[[ DOCUMENT PASSAGE, beginning ]]
Drive down 288 until you can't go anymore, through Freeport,TX there is a lovely spot of raw ocean beach. The road ends and while you drive out onto the sand it almost looks like you are driving straight into the ocean for a moment. Park and have fun away from all the tourists! Our kids have a blast here-hardly anyone around and who knew you could drive right up next to the ocean. There was a semi cab parked next to us. I have been to every ocean in the US and have never seen this, but on the other hand it is not crowded with people here and the water is warm even in October. It was fun.
If this is not your style you can drive up Seawall Blvd towards Galveston-there is plenty of places there to see the ocean and get your feet wet. It is actually a quiet ride and you get to look at all those houses on stilts on the way too.
Beaches are not resort style-don't expect this and you won't be disappointed. Warm Water, Sand,a nice breeze, and a long pier = fun.
There's a country song that goes:
I still hear your sea winds blowin'
I still see her dark eyes glowin'
She was twenty-one
When I left Galveston"- Glen Campbell
(bet you didn't know I'm a country song geek)
[[ DOCUMENT PASSAGE, end ]]
**TASK STATEMENT**
According to the text about the beach near Freeport, TX, which vehicle was parked next to the writer's group?
[[ SOURCE MATERIAL, beginning ]]
Calculated properties

Formula & Symmetry & Case & Theory & Remark & Result \\
\hline
tetragonal Ti$_{4}$AgAl$_{3}$ & I4/mmm, #139 & - & DFT (PBEsol) & - & N(E) within ~0.2 eV of E$_{F}$ 0.860 states/eV per atom \\
orthorhombic Ta$_{3}$VW$_{4}$ & Cmmm, #65 & - & DFT (PBEsol) & - & N(E) within ~0.2 eV of E$_{F}$ 0.780 states/eV per atom; Voigt–Reuss–Hill shear modulus 72.76 GPa; Young's modulus (Voigt–Reuss–Hill average) 199.7 GPa; Hill-averaged Poisson ratio 0.373; aggregate compressional wave velocity V$_{P}$ 4.554 km s⁻¹; polycrystalline transverse sound velocity 2.052 km s⁻¹ \\
cubic perovskite BaNbO3 & Pm-3m & at 5 GPa & HSEsol & - & N(E) within ~0.2 eV of E$_{F}$ 0.170 states/eV per atom \\
orthorhombic Mg$_{2}$RuIn & Imm2, #44 & - & SCAN & - & N(E) within ~0.2 eV of E$_{F}$ 0.240 states/eV per atom; mean Fermi speed 5.444 10⁵ m/s \\
tetragonal Zr$_{4}$TiZn & P4/mmm, #123 & - & DFT (PBEsol) & - & N(E) within ~0.2 eV of E$_{F}$ 1.176 states/eV per atom; Voigt–Reuss–Hill shear modulus 33.29 GPa; Young's modulus (Voigt–Reuss–Hill average) 90.12 GPa; elastic stiffness constant C$_{11}$ 146.7 GPa; elastic stiffness constant C$_{12}$ 63.01 GPa; elastic stiffness constant C$_{13}$ 93.79 GPa \\
cubic Ni$_{2}$CoGa & F-43m, #216 & - & OFR2 & - & N(E) within ~0.2 eV of E$_{F}$ 1.253 states/eV per atom; mean Fermi speed 2.334 10⁵ m/s; spin polarization near the Fermi level -65.25 %; largest on-site spin moment 1.403 Bohr magnetons \\
trigonal TiW$_{2}$ & P-3m1, #164 & - & AM05 & - & N(E) within ~0.2 eV of E$_{F}$ 1.043 states/eV per atom; mean Fermi speed 3.866 10⁵ m/s \\
Ge3Pb5 & R3m & - & mTASK & - & N(E) within ~0.2 eV of E$_{F}$ 0.175 states/eV per atom \\
B2 RhAl & Pm-3m & +2% uniaxial strain along [110], other dimensions held & hybrid DFT (HSE06) & - & N(E) within ~0.2 eV of E$_{F}$ 0.181 states/eV per atom; mean Fermi speed 7.743 10⁵ m/s; E$_{strain}$ 5.852 meV/atom; uniaxial stress σ (positive in tension) 7.091 GPa \\
rhombohedral CuGe$_{4}$SSe$_{4}$ & R3m, #160 & - & DFT (PBEsol) & - & N(E) within ~0.2 eV of E$_{F}$ 0.337 states/eV per atom \\
Lu6AlGaN2 & Fm-3m & - & rVV10+SOC & - & N(E) within ~0.2 eV of E$_{F}$ 0.378 states/eV per atom \\
orthorhombic ZrNbSi & Ima2, #46 & - & WC & - & N(E) within ~0.2 eV of E$_{F}$ 0.602 states/eV per atom \\
ScZr3Sn2 & P-4m2 & - & MS0 & - & N(E) within ~0.2 eV of E$_{F}$ 0.850 states/eV per atom \\
hexagonal NbSnS$_{2}$Se$_{2}$ & P-6m2, #187 & - & r2SCAN+D3(BJ) & - & N(E) within ~0.2 eV of E$_{F}$ 0.607 states/eV per atom \\
orthorhombic GdPdZn$_{2}$Al & Imm2, #44 & - & DFT (r2SCAN) & - & N(E) within ~0.2 eV of E$_{F}$ 0.522 states/eV per atom; spin polarization near the Fermi level 0.62 %; Voigt–Reuss–Hill shear modulus 25.73 GPa; Young's modulus (Voigt–Reuss–Hill average) 70.70 GPa; largest on-site spin moment 7.146 Bohr magnetons; Hill-averaged Poisson ratio 0.374 \\
tetragonal CoAgSn$_{4}$ & P4/mmm, #123 & on the lattice of CoCuSn4 & hybrid DFT (HSE06) & - & N(E) within ~0.2 eV of E$_{F}$ 0.320 states/eV per atom \\
Y2CuAl & Fm-3m & - & DFT (PBEsol) & - & N(E) within ~0.2 eV of E$_{F}$ 0.911 states/eV per atom; mean Fermi speed 2.450 10⁵ m/s; Voigt–Reuss–Hill shear modulus 32.24 GPa; Young's modulus (Voigt–Reuss–Hill average) 83.81 GPa; elastic stiffness constant C$_{11}$ 96.64 GPa; elastic stiffness constant C$_{12}$ 56.39 GPa \\
Zn3Al & R-3m & on the lattice of Au3Al & mBEEF & doubtful & N(E) within ~0.2 eV of E$_{F}$ 0.325 states/eV per atom; mean Fermi speed 10.94 10⁵ m/s \\
orthorhombic V$_{3}$PtB$_{4}$ & Pmmm, #47 & - & DFT (r2SCAN) & - & N(E) within ~0.2 eV of E$_{F}$ 0.750 states/eV per atom \\
orthorhombic TaMo$_{2}$ & Cmcm, #63 & - & SCAN & - & N(E) within ~0.2 eV of E$_{F}$ 0.488 states/eV per atom \\
tetragonal W$_{2}$IrNi & P4/mmm, #123 & - & DFT (LDA) & - & N(E) within ~0.2 eV of E$_{F}$ 0.577 states/eV per atom; mean Fermi speed 4.680 10⁵ m/s \\
hexagonal Lu$_{2}$CS & P6$_{3}$/mmc, #194 & on the lattice of Sc2CS & mBEEF & - & N(E) within ~0.2 eV of E$_{F}$ 0.042 states/eV per atom \\
trigonal GaAlNAs & P3m1, #156 & at 6 GPa & r2SCAN+D3(BJ)-ATM & - & N(E) within ~0.2 eV of E$_{F}$ 0.107 states/eV per atom; directionally averaged bare plasma frequency 2.380 eV; ω$_{p}$ (basal plane) 2.574 eV; intraband plasma energy for polarisation parallel to the c axis 1.935 eV; directionally averaged resistivity–mean free path product 48.89 10⁻¹⁶ Ω m²; ab-plane ρ × λ 39.74 10⁻¹⁶ Ω m² \\
tetragonal VPd$_{2}$Cu & P4/mmm, #123 & - & rev-vdW-DF2 & - & N(E) within ~0.2 eV of E$_{F}$ 0.872 states/eV per atom; mean Fermi speed 3.528 10⁵ m/s \\
cubic ScTiMo$_{4}$ & F-43m, #216 & - & SCAN & - & N(E) within ~0.2 eV of E$_{F}$ 0.757 states/eV per atom \\
tetragonal RuCu & I4$_{1}$/amd, #141 & - & WC & - & N(E) within ~0.2 eV of E$_{F}$ 1.017 states/eV per atom; mean Fermi speed 3.212 10⁵ m/s \\
hexagonal Sc$_{2}$SbS & P-6m2, #187 & - & hybrid DFT (HSE06) & - & N(E) within ~0.2 eV of E$_{F}$ 0.369 states/eV per atom; mean Fermi speed 5.184 10⁵ m/s \\
orthorhombic RuPtO$_{4}$ & Cmmm, #65 & +1.2% biaxial strain in the (001) plane & r2SCAN+SOC & - & N(E) within ~0.2 eV of E$_{F}$ 0.541 states/eV per atom; E$_{strain}$ 3.897 meV/atom; mean in-plane stress σ$_{∥}$ (positive = tensile) 4.802 GPa \\
orthorhombic RhPt$_{2}$ & Immm, #71 & - & hybrid DFT (HSE06) & - & N(E) within ~0.2 eV of E$_{F}$ 1.245 states/eV per atom; mean Fermi speed 4.500 10⁵ m/s \\
VSnS2Te2 & P3m1 & - & r2SCAN+D3(BJ) & - & N(E) within ~0.2 eV of E$_{F}$ 0.345 states/eV per atom; spin polarization near the Fermi level 63.61 %; largest on-site spin moment 1.638 Bohr magnetons \\
cubic Pt$_{6}$AuAs & Fm-3m, #225 & on the lattice of Pt6AuSb & hybrid DFT (HSE06) & - & N(E) within ~0.2 eV of E$_{F}$ 0.704 states/eV per atom \\
RhAg4 & I4/m & +2.4% uniaxial strain along [001], other dimensions held & hybrid DFT (HSE06) & - & N(E) within ~0.2 eV of E$_{F}$ 0.308 states/eV per atom; E$_{strain}$ 4.158 meV/atom; uniaxial stress σ (positive in tension) 3.128 GPa \\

Computed values

| crystal | system | theory | remark | activation energy of non-dissociative desorption at 250 °C (Arrhenius) [eV] | log10 of the rate coefficient for molecular desorption in s⁻¹ at 150 °C | log10 of the rate coefficient for molecular desorption in s⁻¹ at 250 °C | log10 of the rate coefficient for molecular desorption in s⁻¹ at 350 °C | log10 of the rate coefficient for molecular desorption in s⁻¹ at 450 °C |
|---|---|---|---|---|---|---|---|---|
| methylated amorphous SiO$_{2}$ as a model for SiOCH, with 2.8 Si–CH$_{3}$ nm⁻² and 1.4 OH nm⁻² | trimethylamine adsorbed, 1.45 nm² cell | transition-state theory on ωB97M-V//r2SCAN+rVV10 | not checked against measurements; one patch of a glass that a learned potential made; the slab may have a lower form | 0.66 | 8.3 | 9.8 | 10.8 | 11.5 |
[DFT-r2SCAN] Mg2Hg2SeTe3 (P3m1): average volume per atom = 33.2 Å³/atom
[DFT-r2SCAN] BaIr2Cu (R3m), -1.2% biaxial strain in the (0001) plane: density of states within about 0.2 eV of the Fermi energy = 0.985 states/eV per atom, average v_F = 2.619 10⁵ m/s, strain energy E_s = 7.771 meV per atom, mean in-plane stress (negative in compression) = -4.680 GPa
[DFT-r2SCAN] Ca6HfSe7S (No. 107): ρ_calc = 4.146 g/cm3, average nearest-neighbor distance = 2.804 angstrom, lattice parameter along the a axis = 8.266 angstrom, unit cell dimension c = 11.77 angstrom, mean separation ⟨d⟩ between sulfur and its 5 closest neighbors = 2.840 angstrom, mean separation ⟨d⟩ between selenium and its 5 closest neighbors = 2.908 angstrom
[DFT-r2SCAN] Ag6Zn (No. 12): frequency of the lowest Γ-point optical mode (negative values denote imaginary frequencies) = 63.69 1/cm
[TPSS] NbMoCN (R3m), at 2.5 GPa: calculated band gap = 0.00 eV
[DFT-r2SCAN] Cs2NaTa3O9 (P-3m1): calculated band gap = 2.44 eV
[r2SCAN+SOC] PbGe3Si (No. 44): density of states within about 0.2 eV of the Fermi energy = 0.064 states/eV per atom
[DFT-PBEsol] Sc2In2AlN5 (No. 12): bulk modulus B_0 = 201 GPa
[rVV10+SOC] Cu2CrBr6 (No. 148), lattice fixed to that of Cu2MoBr6: net magnetic moment μ = 0.23 μ_B/atom
[PBE0] Ca2SrBr6 (No. 189): calculated band gap = 5.74 eV
[DFT (LDA)] Sr2Cu (No. 139), lattice fixed to that of Sr2Au: calculated band gap = 0.00 eV
[vdW-DF3-opt2] Nb3Sc2Zn (No. 123): density of states within about 0.2 eV of the Fermi energy = 1.058 states/eV per atom
[TM] VIrGa (I4mm): enthalpy of formation = -0.46 eV/atom
[HSE06+D3] Be2F3I (No. 8) (remark: doubtful: two programs disagree under rVV10): lattice parameter along the a axis = 11.65 angstrom, unit cell dimension c = 4.771 angstrom
[r2SCAN+D3(BJ)] rhombohedral tungsten disulphide, strained +2.25% in shear between [11-20] and [0001] (remark: without LO-TO splitting): highest phonon wavenumber at q = 0 (without LO–TO splitting) = 439 1/cm; vs expt.: WS2 (P63/mmc): highest zone-centre phonon = 438 cm⁻¹ (at 300 K, by infrared reflectance, on a pressed pellet)
[DFT-HSE06] orthorhombic AgCNS: enthalpy of formation = 0.20 eV/atom; vs expt.: AgCNS (C2/c): formation enthalpy = 88 kJ/mol, or 0.228 eV/atom (298 K)
[DFT-PBEsol] NaErPoTe (R-3m) (remark: not the ground state): density of states within about 0.2 eV of the Fermi energy = 1.794 states/eV per atom, spin polarisation in the vicinity of the Fermi level = -84.40 %, largest single-site spin moment (m_max) = 2.586 μ_B
[PET-MAD-S 1.6 (machine-learned potential)] NiPtPd8Bi2 (No. 12), pressure: 6 GPa: average volume per atom = 15.6 Å³/atom
[DFT (LDA)] MgAg2SnTe4 (No. 82): enthalpy of formation = -0.18 eV/atom
[PET-MAD-S 1.6+D3(BJ) (machine-learned potential)] SrCaPBr (No. 160): shear modulus (VRH average) = 21.30 GPa, E_Hill = 53.26 GPa, elastic tensor component C11 = 69.37 GPa, elastic tensor component C12 = 21.95 GPa, elastic tensor component C13 = 22.36 GPa, elastic tensor component C33 = 50.94 GPa
[MACE-MPA-0 (machine-learned potential)] Ga2In2TeS3Se2 (No. 1): average volume per atom = 28.6 Å³/atom
[DFT (LDA)] Hf2ZrSeTe5 (No. 156): average volume per atom = 26.7 Å³/atom
[DFT-r2SCAN] TaMoN2 (No. 174): ρ_ph(300 K) in the ab plane = 130.9 μΩ cm, c-axis electron-phonon resistivity at 300 K = 43.07 μΩ cm, e-ph coupling constant = 0.873, electronic MFP λ_e (T = 300 K) = 2.169 nm
[DFT (LDA)] TiTaWAl (No. 216): frequency of the lowest Γ-point optical mode (negative values denote imaginary frequencies) = 147.9 1/cm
Bi<sub>2</sub>MgO<sub>6</sub> (space group P4<sub>2</sub>/mnm)
functional: r²SCAN
volume: 12.8 Å³ per atom

rock-salt GeSe (space group Fm-3m)
functional: r2SCAN+rVV10
volume: 21.9 Å³ per atom
experimental value: GeSe (Pnma): volume = 22.91 Å³/atom (diffraction)

CaPbO<sub>2</sub> (space group P-6m2)
functional: r2SCAN+D3(BJ)
volume: 15.5 Å³ per atom

GaInN<sub>2</sub> (space group P3m1)
functional: r2SCAN+rVV10
volume: 13.4 Å³ per atom

CdMgSn2O6 (space group R3), -2.4% biaxial strain in the (11-20) plane
functional: MACE-MPA-0 (machine-learned potential)
volume: 12.1 Å³ per atom

BaSrHf2O6 (space group P4/mmm)
functional: RPBE
volume: 14.8 Å³ per atom

MgSn<sub>2</sub>S<sub>3</sub> (space group P4/nmm)
functional: rev-vdW-DF2
volume: 25.7 Å³ per atom

lithium indium oxide (space group R-3m), uniaxial strain ε = +0.75% along [0001]
functional: PET-OMAD-S (machine-learned potential)
volume: 10.9 Å³ per atom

First-principles data

[hybrid DFT (HSE06)] HfTiNiSi2 in I-4m2, Nb-on-Hf substitution, substitution level 1/5: computed gap between the highest occupied and lowest unoccupied levels = 0.000 eV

[PBEsol] MgInAlSe₂S₂ in C2: electron effective mass = 0.23 electron masses
[SevenNet-0 (machine-learned potential)] Y₂Ni₂Te (yttrium nickel telluride) in P6̄m2, biaxially strained by +2% in the (0001) plane: volume = 23.0 Å³ per atom
[PBEsol] NbWTiC₃ (niobium tungsten titanium carbide) in Cm (remark: without LO-TO splitting): highest zone-center phonon = 653 cm⁻¹
[PET-OMat-S+D3(BJ) (machine-learned potential)] ordered PbCaI₀.₅Br₃.₅ in Cm: volume = 34.9 Å³ per atom
[HSE06+D3(BJ)] CF₅NS₂ in P1̄, under 1 GPa pressure: volume = 14.2 Å³ per atom; vs measured: CF5NS2 (P-1) at ambient pressure: volume 15.72 Å³/atom (diffraction)
[PBEsol] Ta3Nb3As3Sb2P in C2: lowest optical phonon at the zone centre (negative if imaginary) = 81.69 cm⁻¹
[PBEsol] ordered Al₀.₅InGa₀.₅O₃ in P6̄m2 (remark: without LO-TO splitting): highest zone-center phonon = 715 cm⁻¹
[r2SCAN] MgZrPbO5 in P-1: density = 6.551 g/cm³, mean distance to the nearest neighbour = 2.060 Å, lattice constant a = 5.413 Å, lattice constant b = 6.030 Å, lattice constant c = 7.437 Å, mean distance from the Mg site to its 6 nearest neighbours = 2.143 Å
[PBEsol] Mg3BAsO3 in P63/mmc: hole mass (harmonic mean over directions) = 0.194 m_e
[PET-OMat-S (machine-learned potential)] LiFeF₆ (lithium iron fluoride) in R3̄: bulk modulus = 22 GPa
[r2SCAN] In3Al2P3Sb2 in R3m (remark: without LO-TO splitting): highest zone-center phonon = 429 cm⁻¹
[PBEsol] Ba-Na-Y compound BaNa₂Y in P4/mmm: Drude plasma energy (mean over directions) = 2.946 eV, Drude plasma energy (in the basal plane) = 3.271 eV, Drude plasma energy (along c) = 2.153 eV, resistivity times mean free path, ρλ (mean over directions) = 18.13 10⁻¹⁶ Ω m², resistivity times mean free path, ρλ (in the basal plane) = 14.78 10⁻¹⁶ Ω m², resistivity times mean free path, ρλ (along c) = 33.17 10⁻¹⁶ Ω m²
[[ SOURCE MATERIAL, end ]]
**OUTPUT OF THE TASK**
A semi cab.